Only one-third of candidates try for higher pay with job offer

Most hiring managers discuss pay during first in-person interview: survey

Only one-third of candidates try for higher pay with job offer

Just over one-third of Canadian professionals (36 per cent) have tried to negotiate a higher salary with their last job offer, according to a survey by Robert Half.

The majority of those who didn’t negotiate said they were happy with the salary offered (59 per cent), while 19 per cent said they wanted more money but were uncomfortable negotiating.

These results line up with the finding that 32 per cent of workers lose interest in a company’s job offer if there is no room for negotiation, according to another survey.

Homework for managers

More than one-third of managers (39 per cent) said they typically discuss pay with job candidates during the first in-person interview, while 25 per cent wait for the second meeting and 13 per cent bring it up when making the job offer, found a separate survey of 600 senior managers. Just 10 per cent talk about compensation during the initial phone or video screening.

It’s just as important that hiring managers do their homework on local salary trends and popular perks heading into negotiations, says King.

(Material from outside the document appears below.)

Calculated properties

At the RPBE at r²SCAN's lattice level, the N$_\text{O}$–C$_\text{Si}$ center in alpha-quartz O$_{2}$Si (charge -1, C1 symmetry, local vibrational mode: the highest of 4, shared by the defect's C and N) (remark: its lab check passed, but had no case like this; the structure may be metastable in r2SCAN) shows a wave number within the harmonic approximation of 1423 cm⁻¹.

“While a well-rounded, competitive compensation package is key to attracting candidates, flexibility and openness in the discussion ultimately paves the way for a more positive and constructive conversation for both parties.”

Who’s asking for what

Canadian professionals making more than $100,000 per year (41 per cent) are most likely to negotiate an offer, found Robert Half’s survey of 500 employees.

Forty per cent of men asked for more money, compared to 31 per cent of women.